The Brexit Secretary was asked about reports of a “secret plan” to withhold the payment agreed in December and said the issue was “bound up into one” with talks on the UK’s future relationship.

“Secret plan – as announced by the Prime Minister,” he told reporters in a question-and-answer session after a speech in Vienna.

“We have been very plain that the withdrawal agreement follows Article 50. Article 50 says the withdrawal agreement has to take into account the future relationship. They’re bound up in one, they’re not a separate issue.”

The statement, the clearest yet that the UK does not consider the £39bn sum of liabilities a done deal, is likely to enrage Brussels – where officials were unimpressed after Mr Davis suggested the deal was not legally binding late last year.

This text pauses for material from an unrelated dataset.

First-principles data

We ran rev-vdW-DF2//r2SCAN+rVV10 on SiCl4 adsorption on clean Ia-3 In2O3(111) (coverage 0.56 per nm², intact) (remark: not checked against measurements; at best metastable, as a reacted form is lower in r2SCAN+rVV10) and found that its adsorption energy (negative if bound) is -0.53 eV. When the gas-phase dissociative electron attachment e⁻ + SnMeI → SnMe + I⁻ is calculated with ωB97M-V//ωB97X-D3(BJ) (remark: not checked against measurements), the thermochemical threshold energy at 0 K is -0.22 eV. When an O vacancy with added NH near the interface of HfO2/SiO2 on Si0.75Ge0.25(001) strained to Si (0.1 Å into the amorphous SiO2 from interface 1, the upper (001) face of Si0.75Ge0.25 against SiO2) is calculated with r2SCAN (remark: one site in one model; this method missed its lab check), the N-H bond length (charge state 0) is 1.017 Å, the harmonic N-H stretch wavenumber (charge state 0) is 3490 cm-1, the anharmonic N-H stretch wavenumber (charge state 0) is 3345 cm-1, the harmonic N-D stretch wavenumber (charge state 0) is 2550 cm-1 and the anharmonic N-D stretch wavenumber (charge state 0) is 2472 cm-1. We ran r2SCAN+rVV10 on the reaction Hacac → acac* + H* (by O-H scission; Hacac = acetylacetone (enol)) on amorphous MoO3 with 4.1 OH per nm² (a model of molybdenum's native oxide) (1.46 nm² cell) (remark: one patch of a glass that a learned potential made) and found that its H-O distance at the transition state (a bond that the reaction forms) is 1.21 Å, its O-Mo distance at the transition state (a bond that the reaction forms) is 1.93 Å, its O-H distance at the transition state (a bond that the reaction breaks) is 1.19 Å and its lower bound on the transition state's imaginary frequency is 436 cm-1. We ran ωB97M-V//ωB97X-D3(BJ) on gaseous La(iPr-fmd) (name: (N,N'-diisopropylformamidinato)lanthanum) (remark: a ground state's spin is unsure) and found that its change in the cation's energy on relaxing from the neutral's geometry (the cation is rearranged) is -0.02 eV and its change in the anion's energy on relaxing from the neutral's geometry is -0.12 eV. We ran RPBE-D3//r2SCAN+rVV10 on BuNH2 adsorbed on hydroxylated monoclinic HfO2(-111), with 2.3 terminal OH and 2.3 bridging OH per nm² (coverage 0.76 per nm², intact) (remark: not checked against measurements) and found that its adsorption energy (negative if bound) is -1.55 eV. We ran PBE0-D3(BJ)//ωB97X-D3(BJ) on gaseous V(O)H2⁺ (triplet, rearranged, cation of: dihydridooxovanadium) (remark: the singlet is spin-contaminated, so the true gap is probably about twice this) and found that its electronic energy of the singlet relative to the triplet is 0.33 eV. We ran RPBE on the Σ31 (7-32)[11-2] symmetric tilt grain boundary in bcc Mo (remark: the same calculation in r2SCAN missed its lab check) and found that its grain boundary energy is 1.858 J/m². We ran transition-state theory on rev-vdW-DF2//r2SCAN+rVV10 on the reaction O-H* + Ru(EtCp)2 → O-Ru(EtCp)* + EtCpH (Ru(EtCp)2 = bis(ethylcyclopentadienyl)ruthenium) at a full inhibitor layer of (dimethylamino)trimethylsilane (bound by SiMe3(NMe2) + H* → SiC3H9* + C2H7N; 3.4 per nm²), less one molecule per cell, on Si(100)-(2×1), with one OH and one H on each dimer, and every OH on the same side of the row (1.18 nm² cell, gas at 10 Pa) (remark: not checked against measurements; a higher saddle may lie on the way; a spectator ligand has slipped on or left its metal; an unconfirmed saddle; with estimated vibrations) and found that its log10 of the rate constant of the reaction from the adsorbed state in s⁻¹ (250 °C) is -24.8. We ran PBEsol on polar orthorhombic (Pca21) Hf0.5Zr0.5O2 with Ge on 3.12% of the cation sites (stress-free, one quasi-random Zr16Hf15GeO64 cell, uniform polarization reversal with the polar and spacer layers swapping roles) (remark: not checked against measurements) and found that its energy of the reversed state relative to the start, with the dopants left in place is 0.0 meV per formula unit and its spontaneous polarization (half the charge switched along c) is 50.6 μC/cm². We ran HSE06-D3(BJ)//r2SCAN+rVV10 on the etch step (*O)3Si(CH3) + HCl(g) → (*O)3SiCl + CH4(g) (HCl replacing CH3) on a-SiO2 with Si-CH3 species at an areal density of 4.1 nm⁻² (at the Si that starts bonded to O at 1.62, O at 1.64, O at 1.67 and C at 1.85 Å, whose 1.85 Å bond breaks, 1.45 nm² cell) (remark: r2SCAN+rVV10 missed its lab check on barriers; may include the release of crowding strain; one patch of a glass that a learned potential made; one site of one small amorphous model) and found that its activation barrier (from the adsorbed state) is 2.00 eV, its transition-state energy (relative to the separated reactants) is 1.67 eV and its reverse barrier (from the adsorbed products) is 2.93 eV. We ran LAK with a full core hole on r2SCAN geometries on an O atom (neighbours Ga at 1.83 Å (which has 4 O), Zn at 1.92 Å (4 O), Zn at 1.92 Å (4 O); 3.5 Å from the defect) at an O vacancy (charge 0; the missing O was bonded to 2 In and 1 Ga; nearest metals Ga at 1.6 Å, In at 1.7 Å, In at 2.2 Å, Zn at 2.7 Å and Ga at 2.7 Å) in a-In–Ga–Zn–O with cation ratio In:Ga:Zn = 1:3:2 (1 eV broadening, energy scale calibrated to ZnO's measured peak) (remark: not checked against measurements; a learned potential made the glass) and found that its peak cross-section of the O K-edge absorption (1st of 4 peaks) is 0.91 Mb, its peak cross-section of the O K-edge absorption (2nd of 4 peaks) is 0.95 Mb, its peak cross-section of the O K-edge absorption (3rd of 4 peaks) is 0.49 Mb and its peak cross-section of the O K-edge absorption (4th of 4 peaks) is 0.47 Mb. When an interstitial molybdenum impurity in amorphous hydrogenated silicon-rich nitride (SiN:H, 13% H) (charge +2, mean over cells' lowest sites) is calculated with r2SCAN (remark: this method missed its lab check; the glass is a bond-switching model), the distance from Mo to its nearest atom is 1.75 Å. When the gas-phase dissociative electron attachment e⁻ + MoCpCl(CO)2 → MoCp(CO)2⁻ + Cl is calculated with r2SCAN-D4//ωB97X-D3(BJ) (remark: not checked against measurements; a ground state's spin is unsure), the thermochemical threshold energy at 0 K is 2.35 eV. We ran r2SCAN+rVV10 on La in place of Hf paired with a vacancy of O at the 180° domain wall on (100) in polar orthorhombic (Pca21) Hf0.5Zr0.5O2 (with the tetragonal pattern kept and the polar layers in register, cations ordered in planes that alternate along c, charge +1, defect at (0, 0, 0) and (0.25, -0.25, -0.25) of the non-polar parent's cell, 3-fold O site, one defect per 51 Å² of wall) and found that its shortest bond of La (at its best place at the wall) is 2.27 Å, its Bader charge of La (at its best place at the wall) is 2.11 e, its shortest bond of La (in its preferred domain) is 2.27 Å and its Bader charge of La (in its preferred domain) is 2.11 e. We ran harmonic transition-state theory on optB88-vdW//rev-vdW-DF2 on *CH3C(C)C(C)CH2 → *CH2C(C)C(C)CH2 + *H over Ru(0001) (remark: the same calculation in rev-vdW-DF2 missed its lab check on barriers) and found that its log10 of the forward rate constant in s⁻¹ (200 °C) is 3.7, its log10 of the forward rate constant in s⁻¹ (300 °C) is 5.3, its log10 of the forward rate constant in s⁻¹ (400 °C) is 6.4 and its log10 of the backward rate constant in s⁻¹ (300 °C, per site at unit coverages) is 5.5. We ran r2SCAN-D4//ωB97X-D3(BJ) on the gas-phase ion-pair formation e⁻ + Ru(CO)2(CNMe) → Ru(CO)2⁺ + CNMe⁻ (as loosely held pieces) + e⁻ (CNMe: methyl isocyanide) (remark: not checked against measurements) and found that its thermochemical threshold energy at 0 K is 9.71 eV. When a Pca2_1 HfO2 (001) slab in vacuum (6 cation layers) (polar axis c, 1×2 cell, with 2 × (OH⁻ added on the positive face and H⁺ added on the negative face), doped with 2 Lu for Hf and 1 O vacancy per 52 Å² cell, dopants in the outermost cation layer at the polarization's negative face) is calculated with one-shot HSE06 on r2SCAN+rVV10 orbitals and geometries (remark: the same calculation in r2SCAN+rVV10 missed its lab check), the segregation energy from the film's middle (negative if favorable) is -0.04 eV per Lu. When [Sn(HO2)(OH)5]²⁻(aq) (octahedral, singlet, ligand bound by 1 O, protonated at O; ligand, in any protonation state: peroxide) is calculated with B3LYP-D4/C-PCM with no outer waters, the bond length from Sn to the ligand's O is 2.158 Å, the shortest bond length from Sn to hydroxide is 2.071 Å and the longest bond length from Sn to hydroxide is 2.116 Å. When one Ag adatom on unsupported graphene with a double vacancy whose 4 dangling bonds are each capped by one H is calculated with rev-vdW-DF2 on r2SCAN+rVV10 geometries (remark: not checked against measurements), the barrier to pass through the sheet from where it lands is 2.42 eV. When TiNCl3(a) → TiNCl2(a) + Cl(a) on TiN(100)-N/Ti is calculated with RPBE//rev-vdW-DF2 (remark: this method puts whole depositions too far uphill), the reaction energy (each species adsorbed separately) is 0.06 eV. When orthorhombic antipolar ZrO2 (space group No. 61, Pbca) containing samarium on 6.25% of its cation sites and charge-balancing oxygen vacancies on 1.56% of its O sites (stress-free, one quasi-random Zr30Sm2O63 cell) is calculated with r2SCAN+rVV10 (remark: not checked against measurements), the shortest edge of the pseudocubic cell is 5.055 Å, the middle edge of the pseudocubic cell is 5.119 Å and the longest edge of the pseudocubic cell is 5.280 Å. When the P_Ge–P_Ge center in diamond-cubic germanium (in its lowest form at each charge) is calculated with HSE06 (remark: the pair may not be bound), the relaxation volume (charge +1, Fermi level at the valence band top) is -4.1 Å³, the relaxation volume (charge +1, Fermi level at the conduction band bottom) is 4.0 Å³, the slope of the formation energy with tensile biaxial strain in the (001) plane (charge +1, Fermi level at the valence band top) is 24 meV/%, the slope of the formation energy with tensile strain under uniaxial stress along [110] (charge +1, Fermi level at the valence band top, minimum over orientations) is -24 meV/% and the slope of the formation energy with tensile strain under uniaxial stress along [110] (charge +1, Fermi level at the valence band top, maximum over orientations) is 48 meV/%. When an O atom (in C2H3O; bonded to C, and to Ta of the surface) of reacted acetic acid (split into C2H3O (on Ta) and OH (on Ta)) on bare, distorted (100) surface of cubic TaN (coverage 0.65 per nm²) is calculated with r2SCAN on r2SCAN+rVV10 geometries (remark: the thin slab distorts; the surface is metastable, as it has a lower form; other products may be lower), the Bader charge of O (ground state) is -1.19 e, the Bader charge of O (with the core hole, counting its charge) is -0.75 e and the adsorbate's gain of Bader electrons with the core hole (which overstates the charge transfer) is 0.81. When migration of the N interstitial in rhodium monosilicide (Pnma) (in the fastest direction, along [010], under 1 bar each of NH3 and H2, as if the solution stayed dilute and no compound formed) is calculated with RPBE + harmonic transition-state theory on rescaled r2SCAN geometries and vibrations (remark: not checked against measurements), the log10 of the permeability in atoms/(m s) (100 °C) is -26.5, the log10 of the permeability in atoms/(m s) (400 °C) is -4.3 and the log10 of the permeability in atoms/(m s) (800 °C) is 6.2. We ran ωB97M-V//ωB97X-D3(BJ) on the gas-phase electron-impact dissociative ionization SeHF + e⁻ → F⁺ + SeH + 2e⁻ (remark: not checked against measurements) and found that its thermochemical threshold energy at 0 K is 20.69 eV. We ran rev-vdW-DF2//r2SCAN+rVV10 on the etch step HF(g) → F (on 1 Zr) + H (on 1 N) (HF splitting its H-F bond, starting over Zr and N) on ZrN(100) at zero adsorbate coverage (1.36 nm² cell) (remark: not checked against measurements; its electronic state is in doubt) and found that its reaction energy (from the separated reactants to the product) is -1.52 eV. When gaseous Rh(thd)3 (thd: 2,2,6,6-tetramethyl-3,5-heptanedionato) is calculated with ωB97M-V//PBE0-D3(BJ), the ground-state spin multiplicity is 1. We ran harmonic transition-state theory on RPBE//rev-vdW-DF2 on cyclo[C(CH2CH3)(SiCl2)CHCHCHCH]* → cyclo[C(CH2CH3)(SiCl)CHCHCHCH]* + Cl* on Ni-terminated δ-Ni2Si(100) (axes b < a < c) and found that its log10 of the forward rate constant in s⁻¹ (200 °C) is 9.6, its log10 of the forward rate constant in s⁻¹ (300 °C) is 10.2, its log10 of the forward rate constant in s⁻¹ (400 °C) is 10.6 and its log10 of the backward rate constant in s⁻¹ (300 °C, per site at unit coverages) is 9.8. We ran r2SCAN+rVV10 on the etch step *TiF2 + *O + HF(g) + H2O(g) → *TiF2-F + *O-H + H2O(g) (HF splitting its H-F bond over TiF2 and O, with H2O as the proton's relay) on fluorinated anatase TiO2(101), with 5.2 terminal F and 5.2 bridging F per nm² (1.16 nm² cell) (remark: the saddle covers only a later part of the step) and found that its zero-point correction to the activation barrier (from the adsorbed state) is 0.04 eV and its zero-point correction to the transition-state energy (relative to the separated reactants) is 0.21 eV. We ran transition-state theory on optB88-vdW//r2SCAN+rVV10 on bis(ethylcyclopentadienyl)ruthenium adsorbed on a full inhibitor layer of methanethiol (bound by MeSH → CH3S* + ½ H2; 6.1 per nm²) on bare Cu(111) (1.48 nm² cell, gas at 10 Pa) (remark: not checked against measurements; with estimated vibrations) and found that its log10 of the equilibrium fractional coverage by the intact molecule, ignoring reactions (250 °C) is -5.8. When a Hf atom (bonded to 4 Cl, and to O of the surface) of intact adsorbed HfCl4 on MgO(100) (clean surface) (coverage 0.71 per nm²) is calculated with r2SCAN+rVV10 (remark: a bond of the surface opens), the bond length Hf-Cl is 2.42 Å, the bond length Hf-O (to the surface) is 1.92 Å and the height above the adsorbate-free surface's top heavy atom is 2.4 Å.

The issue is of such concern for the EU that it has prioritised converting the phase one deal – which cover sufficient progress on the bill, citizens’ rights and the Northern Ireland issue – into a legally binding text.

The UK’s departure is already leaving the EU with a major budget hole and the withholding of the financial settlement – which covers already agreed liabilities – would be financially extremely difficult for the EU member states.

In September, European Commission chief negotiator Michel Barnier spoke of a “problem of confidence” with the UK’s approach to talks – a perception Mr Davis’s comments are likely to inflame.

Mr Davis used his speech to spell out the UK’s favoured conditions for a trade deal after Brexit, in which the EU recognised British regulations even if they differed from European ones.

Speaking to business leaders in the Austrian capital, the Brexit Secretary rejected the idea that the UK has to stay aligned with EU regulations to avoid trade barriers, and called for “mutual recognition” between the two regulatory regimes to avoid cutting British firms off from the continent.

Mr Barnier had said earlier this month, however, that if Britain left the customs union and single market “barriers to trade in goods and services are unavoidable”.

As expected, Mr Davis used the speech to try and assuage concerns the UK could try and cut regulations after it leaves the bloc, saying Britain would not become a “Mad Max” society, in reference to the dystopian film.

He said Britain had in fact been at the heart of shaping EU regulations and often went beyond European standards in many areas.